EXERCISE BRIEF
Check every line of the data below for the string "level", and copy the ones that hold it.

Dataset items
+++

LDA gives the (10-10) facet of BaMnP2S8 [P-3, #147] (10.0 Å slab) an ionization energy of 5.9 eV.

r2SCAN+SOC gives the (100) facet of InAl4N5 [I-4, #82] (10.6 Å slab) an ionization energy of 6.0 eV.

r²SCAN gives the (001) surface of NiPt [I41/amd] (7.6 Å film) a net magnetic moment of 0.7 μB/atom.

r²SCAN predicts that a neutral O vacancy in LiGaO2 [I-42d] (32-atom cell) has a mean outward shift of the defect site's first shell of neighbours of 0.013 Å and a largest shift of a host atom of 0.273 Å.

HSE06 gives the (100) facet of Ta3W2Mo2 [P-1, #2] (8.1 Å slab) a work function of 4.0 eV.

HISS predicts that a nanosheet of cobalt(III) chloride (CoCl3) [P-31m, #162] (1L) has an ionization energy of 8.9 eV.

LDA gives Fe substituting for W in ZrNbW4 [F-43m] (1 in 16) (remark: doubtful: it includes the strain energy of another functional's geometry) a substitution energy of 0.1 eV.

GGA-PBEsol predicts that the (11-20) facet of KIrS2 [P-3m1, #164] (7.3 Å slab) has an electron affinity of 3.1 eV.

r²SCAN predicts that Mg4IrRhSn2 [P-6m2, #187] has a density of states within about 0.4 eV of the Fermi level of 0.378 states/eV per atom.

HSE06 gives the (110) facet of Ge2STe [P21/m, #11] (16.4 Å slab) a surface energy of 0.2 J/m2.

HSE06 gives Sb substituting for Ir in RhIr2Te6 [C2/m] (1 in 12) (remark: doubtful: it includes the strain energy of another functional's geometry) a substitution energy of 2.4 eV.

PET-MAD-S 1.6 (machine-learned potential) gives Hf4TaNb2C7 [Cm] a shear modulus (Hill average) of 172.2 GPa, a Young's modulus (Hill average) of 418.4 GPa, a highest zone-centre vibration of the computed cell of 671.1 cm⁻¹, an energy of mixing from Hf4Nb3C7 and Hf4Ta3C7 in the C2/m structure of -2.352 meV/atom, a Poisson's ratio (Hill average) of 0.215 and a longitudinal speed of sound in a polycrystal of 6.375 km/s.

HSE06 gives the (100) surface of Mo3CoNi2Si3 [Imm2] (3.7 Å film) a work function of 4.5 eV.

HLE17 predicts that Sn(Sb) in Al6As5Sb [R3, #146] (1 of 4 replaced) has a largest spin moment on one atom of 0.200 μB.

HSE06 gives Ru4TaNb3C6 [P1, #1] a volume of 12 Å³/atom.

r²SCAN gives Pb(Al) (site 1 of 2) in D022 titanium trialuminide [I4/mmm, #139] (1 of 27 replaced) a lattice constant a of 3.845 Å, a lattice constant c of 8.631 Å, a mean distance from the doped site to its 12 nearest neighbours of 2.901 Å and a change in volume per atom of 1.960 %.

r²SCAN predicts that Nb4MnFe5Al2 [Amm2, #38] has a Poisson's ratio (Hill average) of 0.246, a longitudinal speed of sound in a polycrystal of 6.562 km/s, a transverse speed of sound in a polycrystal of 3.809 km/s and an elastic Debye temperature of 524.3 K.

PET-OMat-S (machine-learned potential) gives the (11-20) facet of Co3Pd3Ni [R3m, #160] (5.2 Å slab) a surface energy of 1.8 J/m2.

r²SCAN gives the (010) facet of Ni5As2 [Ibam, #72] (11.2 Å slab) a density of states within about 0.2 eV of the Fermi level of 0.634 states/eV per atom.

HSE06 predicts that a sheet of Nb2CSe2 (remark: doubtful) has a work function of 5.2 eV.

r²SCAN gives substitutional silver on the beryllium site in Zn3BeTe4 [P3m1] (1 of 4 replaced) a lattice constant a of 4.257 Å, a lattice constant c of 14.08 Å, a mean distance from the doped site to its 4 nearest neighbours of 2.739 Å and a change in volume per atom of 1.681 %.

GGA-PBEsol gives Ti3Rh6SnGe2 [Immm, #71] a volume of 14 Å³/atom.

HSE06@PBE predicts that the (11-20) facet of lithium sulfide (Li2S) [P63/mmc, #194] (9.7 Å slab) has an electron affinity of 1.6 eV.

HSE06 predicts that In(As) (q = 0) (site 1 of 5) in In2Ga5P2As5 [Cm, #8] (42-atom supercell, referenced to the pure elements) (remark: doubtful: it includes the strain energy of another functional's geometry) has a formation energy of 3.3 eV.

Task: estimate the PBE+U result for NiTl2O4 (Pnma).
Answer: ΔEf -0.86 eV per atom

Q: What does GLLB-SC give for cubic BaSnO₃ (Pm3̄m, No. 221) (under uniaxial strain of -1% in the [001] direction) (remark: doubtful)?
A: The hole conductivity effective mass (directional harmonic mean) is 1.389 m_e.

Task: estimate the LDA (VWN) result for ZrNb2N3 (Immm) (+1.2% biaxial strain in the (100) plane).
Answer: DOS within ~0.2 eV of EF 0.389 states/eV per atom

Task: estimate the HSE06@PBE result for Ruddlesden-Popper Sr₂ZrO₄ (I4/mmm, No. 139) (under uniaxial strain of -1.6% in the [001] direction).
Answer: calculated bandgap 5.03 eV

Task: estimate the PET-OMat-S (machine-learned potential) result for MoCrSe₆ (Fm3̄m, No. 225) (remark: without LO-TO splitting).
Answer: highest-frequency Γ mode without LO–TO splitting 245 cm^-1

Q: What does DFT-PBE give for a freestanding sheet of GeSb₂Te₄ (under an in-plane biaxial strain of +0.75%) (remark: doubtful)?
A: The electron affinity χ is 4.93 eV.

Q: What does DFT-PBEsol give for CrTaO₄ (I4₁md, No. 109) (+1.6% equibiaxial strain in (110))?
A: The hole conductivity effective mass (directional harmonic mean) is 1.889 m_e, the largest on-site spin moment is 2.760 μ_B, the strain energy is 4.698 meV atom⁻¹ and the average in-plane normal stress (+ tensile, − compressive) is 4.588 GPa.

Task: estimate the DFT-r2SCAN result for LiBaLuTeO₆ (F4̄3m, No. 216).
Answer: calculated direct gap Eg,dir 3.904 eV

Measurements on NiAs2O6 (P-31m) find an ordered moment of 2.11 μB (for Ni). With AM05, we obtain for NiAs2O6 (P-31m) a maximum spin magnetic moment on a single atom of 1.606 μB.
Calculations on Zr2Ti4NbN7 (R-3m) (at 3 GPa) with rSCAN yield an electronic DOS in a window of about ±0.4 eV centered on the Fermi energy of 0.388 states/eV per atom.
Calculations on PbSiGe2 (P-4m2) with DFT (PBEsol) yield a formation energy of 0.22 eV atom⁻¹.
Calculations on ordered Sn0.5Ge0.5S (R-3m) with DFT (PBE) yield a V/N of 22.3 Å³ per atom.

+++

SOLUTION
r²SCAN predicts that Mg4IrRhSn2 [P-6m2, #187] has a density of states within about 0.4 eV of the Fermi level of 0.378 states/eV per atom.
r²SCAN gives the (010) facet of Ni5As2 [Ibam, #72] (11.2 Å slab) a density of states within about 0.2 eV of the Fermi level of 0.634 states/eV per atom.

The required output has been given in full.